#### Task to carry out:
Which lines of the data below contain "highest"? Please show them all.

#### Supplied records:

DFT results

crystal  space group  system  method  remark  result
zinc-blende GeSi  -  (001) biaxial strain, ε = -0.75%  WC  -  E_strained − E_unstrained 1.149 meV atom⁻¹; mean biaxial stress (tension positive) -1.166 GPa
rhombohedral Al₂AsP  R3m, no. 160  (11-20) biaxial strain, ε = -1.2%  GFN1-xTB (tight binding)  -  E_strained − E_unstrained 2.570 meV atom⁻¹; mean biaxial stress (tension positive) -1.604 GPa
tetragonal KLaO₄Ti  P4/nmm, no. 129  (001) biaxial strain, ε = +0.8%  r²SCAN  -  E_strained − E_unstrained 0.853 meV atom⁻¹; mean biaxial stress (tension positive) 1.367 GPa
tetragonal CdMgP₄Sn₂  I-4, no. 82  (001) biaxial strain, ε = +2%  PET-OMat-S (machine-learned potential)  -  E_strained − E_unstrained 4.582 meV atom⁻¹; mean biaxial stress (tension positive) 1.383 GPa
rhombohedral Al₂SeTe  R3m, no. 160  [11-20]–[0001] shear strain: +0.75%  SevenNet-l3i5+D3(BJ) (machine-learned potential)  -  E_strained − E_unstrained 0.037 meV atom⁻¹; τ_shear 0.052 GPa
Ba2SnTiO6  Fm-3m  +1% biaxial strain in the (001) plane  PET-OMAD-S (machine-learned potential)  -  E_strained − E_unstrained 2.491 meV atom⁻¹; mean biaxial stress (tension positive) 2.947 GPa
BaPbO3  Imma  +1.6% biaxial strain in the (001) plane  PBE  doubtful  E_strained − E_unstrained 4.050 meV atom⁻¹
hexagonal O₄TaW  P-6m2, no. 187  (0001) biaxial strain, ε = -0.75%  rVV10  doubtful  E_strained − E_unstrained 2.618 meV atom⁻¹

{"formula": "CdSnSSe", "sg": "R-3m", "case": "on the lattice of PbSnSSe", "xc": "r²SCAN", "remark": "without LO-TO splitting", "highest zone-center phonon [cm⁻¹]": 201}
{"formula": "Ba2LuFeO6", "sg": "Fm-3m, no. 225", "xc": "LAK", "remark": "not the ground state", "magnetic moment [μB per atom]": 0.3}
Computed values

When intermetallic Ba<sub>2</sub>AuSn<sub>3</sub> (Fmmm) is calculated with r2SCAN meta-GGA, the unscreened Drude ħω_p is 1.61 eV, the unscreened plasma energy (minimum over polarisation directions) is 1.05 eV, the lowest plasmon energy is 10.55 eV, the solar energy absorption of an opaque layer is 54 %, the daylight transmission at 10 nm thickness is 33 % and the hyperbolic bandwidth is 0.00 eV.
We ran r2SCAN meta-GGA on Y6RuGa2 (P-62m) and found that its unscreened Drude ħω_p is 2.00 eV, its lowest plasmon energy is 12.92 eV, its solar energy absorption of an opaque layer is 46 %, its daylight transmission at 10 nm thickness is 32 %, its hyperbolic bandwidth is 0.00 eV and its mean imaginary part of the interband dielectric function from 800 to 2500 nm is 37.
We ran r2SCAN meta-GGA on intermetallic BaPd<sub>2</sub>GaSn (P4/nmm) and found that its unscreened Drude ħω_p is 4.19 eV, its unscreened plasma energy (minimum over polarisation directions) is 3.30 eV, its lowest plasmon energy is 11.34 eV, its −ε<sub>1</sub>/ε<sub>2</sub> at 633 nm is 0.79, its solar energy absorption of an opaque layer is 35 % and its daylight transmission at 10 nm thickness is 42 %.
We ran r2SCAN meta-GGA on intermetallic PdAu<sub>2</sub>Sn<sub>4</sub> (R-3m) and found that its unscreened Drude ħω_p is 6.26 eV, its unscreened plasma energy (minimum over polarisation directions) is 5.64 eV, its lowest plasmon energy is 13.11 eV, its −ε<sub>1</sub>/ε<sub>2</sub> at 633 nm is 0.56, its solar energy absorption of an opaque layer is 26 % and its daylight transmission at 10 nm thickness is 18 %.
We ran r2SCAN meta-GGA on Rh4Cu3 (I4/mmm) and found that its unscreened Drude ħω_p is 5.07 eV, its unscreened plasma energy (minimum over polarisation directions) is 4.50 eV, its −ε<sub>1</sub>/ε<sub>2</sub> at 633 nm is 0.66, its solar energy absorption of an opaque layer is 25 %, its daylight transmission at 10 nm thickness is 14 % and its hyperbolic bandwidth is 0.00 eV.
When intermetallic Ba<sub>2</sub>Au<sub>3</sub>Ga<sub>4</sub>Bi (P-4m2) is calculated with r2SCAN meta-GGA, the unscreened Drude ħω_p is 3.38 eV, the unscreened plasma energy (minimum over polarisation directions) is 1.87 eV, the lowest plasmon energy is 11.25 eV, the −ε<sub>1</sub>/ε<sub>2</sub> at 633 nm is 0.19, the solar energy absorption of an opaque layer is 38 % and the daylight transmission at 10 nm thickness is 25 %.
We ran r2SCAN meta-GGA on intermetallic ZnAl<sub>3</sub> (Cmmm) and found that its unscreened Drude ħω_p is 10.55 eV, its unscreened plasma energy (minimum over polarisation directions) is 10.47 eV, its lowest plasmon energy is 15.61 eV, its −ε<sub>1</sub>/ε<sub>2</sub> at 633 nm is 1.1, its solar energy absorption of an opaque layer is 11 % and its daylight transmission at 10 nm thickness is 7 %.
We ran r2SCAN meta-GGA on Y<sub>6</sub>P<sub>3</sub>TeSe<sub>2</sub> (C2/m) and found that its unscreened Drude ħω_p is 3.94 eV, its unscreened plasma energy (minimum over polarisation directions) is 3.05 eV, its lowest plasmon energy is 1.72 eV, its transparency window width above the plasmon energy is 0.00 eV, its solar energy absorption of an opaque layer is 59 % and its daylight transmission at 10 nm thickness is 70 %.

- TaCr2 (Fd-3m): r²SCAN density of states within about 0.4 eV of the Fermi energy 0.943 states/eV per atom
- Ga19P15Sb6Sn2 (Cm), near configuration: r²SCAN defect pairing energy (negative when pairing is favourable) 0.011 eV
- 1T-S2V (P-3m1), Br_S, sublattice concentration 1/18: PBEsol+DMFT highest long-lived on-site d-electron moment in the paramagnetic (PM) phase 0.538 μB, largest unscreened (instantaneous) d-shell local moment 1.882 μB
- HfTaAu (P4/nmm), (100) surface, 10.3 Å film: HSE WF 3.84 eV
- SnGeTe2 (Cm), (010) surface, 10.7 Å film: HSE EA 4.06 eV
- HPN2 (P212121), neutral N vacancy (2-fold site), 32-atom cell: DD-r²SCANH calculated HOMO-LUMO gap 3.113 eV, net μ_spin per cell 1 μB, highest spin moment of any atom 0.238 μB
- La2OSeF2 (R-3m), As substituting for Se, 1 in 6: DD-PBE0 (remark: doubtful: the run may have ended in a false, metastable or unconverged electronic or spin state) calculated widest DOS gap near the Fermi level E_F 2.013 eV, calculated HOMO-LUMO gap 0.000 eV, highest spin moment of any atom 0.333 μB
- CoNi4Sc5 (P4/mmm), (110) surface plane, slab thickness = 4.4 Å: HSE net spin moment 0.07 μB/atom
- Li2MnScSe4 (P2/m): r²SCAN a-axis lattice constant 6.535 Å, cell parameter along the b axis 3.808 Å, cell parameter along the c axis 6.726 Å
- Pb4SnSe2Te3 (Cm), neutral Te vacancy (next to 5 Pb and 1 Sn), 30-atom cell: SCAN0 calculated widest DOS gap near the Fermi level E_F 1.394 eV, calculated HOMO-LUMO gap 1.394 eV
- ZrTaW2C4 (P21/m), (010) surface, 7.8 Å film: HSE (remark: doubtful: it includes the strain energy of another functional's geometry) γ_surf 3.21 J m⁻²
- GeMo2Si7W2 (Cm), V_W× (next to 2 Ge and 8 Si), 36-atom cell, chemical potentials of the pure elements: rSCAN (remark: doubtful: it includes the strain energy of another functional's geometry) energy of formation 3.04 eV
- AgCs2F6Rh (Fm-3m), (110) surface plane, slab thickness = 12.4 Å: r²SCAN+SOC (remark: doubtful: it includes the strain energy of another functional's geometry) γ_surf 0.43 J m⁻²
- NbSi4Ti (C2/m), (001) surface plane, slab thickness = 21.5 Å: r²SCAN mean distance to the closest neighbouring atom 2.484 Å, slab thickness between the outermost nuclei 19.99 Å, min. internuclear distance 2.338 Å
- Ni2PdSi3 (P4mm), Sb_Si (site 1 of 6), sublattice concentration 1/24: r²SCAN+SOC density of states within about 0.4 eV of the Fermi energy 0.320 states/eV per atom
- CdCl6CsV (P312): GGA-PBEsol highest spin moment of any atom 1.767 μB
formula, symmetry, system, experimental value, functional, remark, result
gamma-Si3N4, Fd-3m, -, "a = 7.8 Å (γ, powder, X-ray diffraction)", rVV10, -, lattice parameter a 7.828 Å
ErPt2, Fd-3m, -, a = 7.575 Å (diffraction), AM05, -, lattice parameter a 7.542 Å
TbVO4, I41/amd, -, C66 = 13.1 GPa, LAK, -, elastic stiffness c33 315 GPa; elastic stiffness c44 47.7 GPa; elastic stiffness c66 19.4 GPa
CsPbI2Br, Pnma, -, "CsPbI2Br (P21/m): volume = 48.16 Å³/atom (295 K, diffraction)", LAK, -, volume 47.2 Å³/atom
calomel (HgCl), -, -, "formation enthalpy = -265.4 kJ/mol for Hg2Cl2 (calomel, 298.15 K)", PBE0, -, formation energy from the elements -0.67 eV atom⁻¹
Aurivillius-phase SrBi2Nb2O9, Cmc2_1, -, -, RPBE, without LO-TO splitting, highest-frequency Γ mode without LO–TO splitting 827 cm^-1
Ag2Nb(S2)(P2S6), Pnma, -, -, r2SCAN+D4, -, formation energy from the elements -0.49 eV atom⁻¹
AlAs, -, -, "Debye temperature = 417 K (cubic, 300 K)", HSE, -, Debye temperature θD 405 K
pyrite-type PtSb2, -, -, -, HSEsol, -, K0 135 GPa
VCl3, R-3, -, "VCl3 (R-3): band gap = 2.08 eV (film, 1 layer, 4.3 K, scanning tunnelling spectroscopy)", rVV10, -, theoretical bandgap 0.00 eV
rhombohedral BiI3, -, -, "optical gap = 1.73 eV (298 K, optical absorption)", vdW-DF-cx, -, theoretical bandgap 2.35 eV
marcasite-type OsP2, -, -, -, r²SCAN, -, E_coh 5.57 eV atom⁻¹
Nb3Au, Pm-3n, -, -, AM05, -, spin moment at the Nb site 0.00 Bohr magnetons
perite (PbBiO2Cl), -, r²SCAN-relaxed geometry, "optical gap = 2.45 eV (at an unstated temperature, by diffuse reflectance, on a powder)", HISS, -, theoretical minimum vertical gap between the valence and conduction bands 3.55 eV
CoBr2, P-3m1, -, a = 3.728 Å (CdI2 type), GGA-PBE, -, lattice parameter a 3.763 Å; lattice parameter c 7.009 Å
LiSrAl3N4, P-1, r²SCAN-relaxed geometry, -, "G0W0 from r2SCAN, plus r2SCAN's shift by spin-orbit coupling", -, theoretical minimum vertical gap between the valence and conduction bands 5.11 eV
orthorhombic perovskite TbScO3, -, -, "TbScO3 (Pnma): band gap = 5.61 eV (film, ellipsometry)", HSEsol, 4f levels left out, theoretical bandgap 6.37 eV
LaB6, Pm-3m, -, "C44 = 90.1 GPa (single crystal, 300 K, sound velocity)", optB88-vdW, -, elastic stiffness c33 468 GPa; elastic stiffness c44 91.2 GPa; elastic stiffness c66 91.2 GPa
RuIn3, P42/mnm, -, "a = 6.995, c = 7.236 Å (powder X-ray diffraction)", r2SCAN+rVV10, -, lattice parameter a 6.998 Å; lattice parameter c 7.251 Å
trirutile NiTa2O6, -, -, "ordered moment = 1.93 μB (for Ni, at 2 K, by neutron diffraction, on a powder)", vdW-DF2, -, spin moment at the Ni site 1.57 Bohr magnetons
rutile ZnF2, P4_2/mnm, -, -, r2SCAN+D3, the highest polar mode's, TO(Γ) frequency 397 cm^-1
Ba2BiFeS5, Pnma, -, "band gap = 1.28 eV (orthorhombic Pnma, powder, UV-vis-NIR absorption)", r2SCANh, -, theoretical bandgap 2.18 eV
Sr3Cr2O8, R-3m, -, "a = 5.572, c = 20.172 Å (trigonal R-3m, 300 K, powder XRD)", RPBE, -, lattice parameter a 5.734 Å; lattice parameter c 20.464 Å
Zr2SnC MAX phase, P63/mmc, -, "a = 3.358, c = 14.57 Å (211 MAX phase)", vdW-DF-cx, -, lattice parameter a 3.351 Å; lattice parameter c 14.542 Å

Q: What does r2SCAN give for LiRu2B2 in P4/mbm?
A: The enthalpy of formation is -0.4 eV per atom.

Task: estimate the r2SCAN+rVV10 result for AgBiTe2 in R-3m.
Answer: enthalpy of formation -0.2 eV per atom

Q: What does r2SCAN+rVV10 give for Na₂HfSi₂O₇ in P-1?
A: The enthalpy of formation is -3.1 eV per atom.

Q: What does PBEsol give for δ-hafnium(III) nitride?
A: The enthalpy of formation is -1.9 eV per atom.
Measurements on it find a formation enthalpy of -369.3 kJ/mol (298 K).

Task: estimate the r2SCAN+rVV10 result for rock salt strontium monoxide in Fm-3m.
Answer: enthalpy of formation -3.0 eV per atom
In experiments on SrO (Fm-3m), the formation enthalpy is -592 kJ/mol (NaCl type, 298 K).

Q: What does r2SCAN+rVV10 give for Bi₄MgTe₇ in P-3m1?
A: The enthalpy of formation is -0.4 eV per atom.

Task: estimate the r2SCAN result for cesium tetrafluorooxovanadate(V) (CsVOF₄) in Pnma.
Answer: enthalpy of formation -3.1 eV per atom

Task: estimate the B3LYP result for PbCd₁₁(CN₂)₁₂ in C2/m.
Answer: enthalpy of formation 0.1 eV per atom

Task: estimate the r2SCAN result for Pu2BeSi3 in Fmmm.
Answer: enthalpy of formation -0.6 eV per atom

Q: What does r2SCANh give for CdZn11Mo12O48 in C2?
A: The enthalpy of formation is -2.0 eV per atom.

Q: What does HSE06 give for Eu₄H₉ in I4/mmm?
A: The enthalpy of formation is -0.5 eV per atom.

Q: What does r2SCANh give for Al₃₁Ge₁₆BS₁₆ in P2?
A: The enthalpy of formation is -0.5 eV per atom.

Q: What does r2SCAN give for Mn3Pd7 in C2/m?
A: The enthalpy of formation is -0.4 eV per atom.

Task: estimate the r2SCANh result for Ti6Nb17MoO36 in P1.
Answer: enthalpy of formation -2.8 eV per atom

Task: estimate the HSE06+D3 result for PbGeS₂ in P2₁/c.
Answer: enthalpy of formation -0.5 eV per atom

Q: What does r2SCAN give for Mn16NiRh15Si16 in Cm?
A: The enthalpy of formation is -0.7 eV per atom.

#### Written reply:
{"formula": "CdSnSSe", "sg": "R-3m", "case": "on the lattice of PbSnSSe", "xc": "r²SCAN", "remark": "without LO-TO splitting", "highest zone-center phonon [cm⁻¹]": 201}
- 1T-S2V (P-3m1), Br_S, sublattice concentration 1/18: PBEsol+DMFT highest long-lived on-site d-electron moment in the paramagnetic (PM) phase 0.538 μB, largest unscreened (instantaneous) d-shell local moment 1.882 μB
- HPN2 (P212121), neutral N vacancy (2-fold site), 32-atom cell: DD-r²SCANH calculated HOMO-LUMO gap 3.113 eV, net μ_spin per cell 1 μB, highest spin moment of any atom 0.238 μB
- La2OSeF2 (R-3m), As substituting for Se, 1 in 6: DD-PBE0 (remark: doubtful: the run may have ended in a false, metastable or unconverged electronic or spin state) calculated widest DOS gap near the Fermi level E_F 2.013 eV, calculated HOMO-LUMO gap 0.000 eV, highest spin moment of any atom 0.333 μB
- CdCl6CsV (P312): GGA-PBEsol highest spin moment of any atom 1.767 μB
Aurivillius-phase SrBi2Nb2O9, Cmc2_1, -, -, RPBE, without LO-TO splitting, highest-frequency Γ mode without LO–TO splitting 827 cm^-1
rutile ZnF2, P4_2/mnm, -, -, r2SCAN+D3, the highest polar mode's, TO(Γ) frequency 397 cm^-1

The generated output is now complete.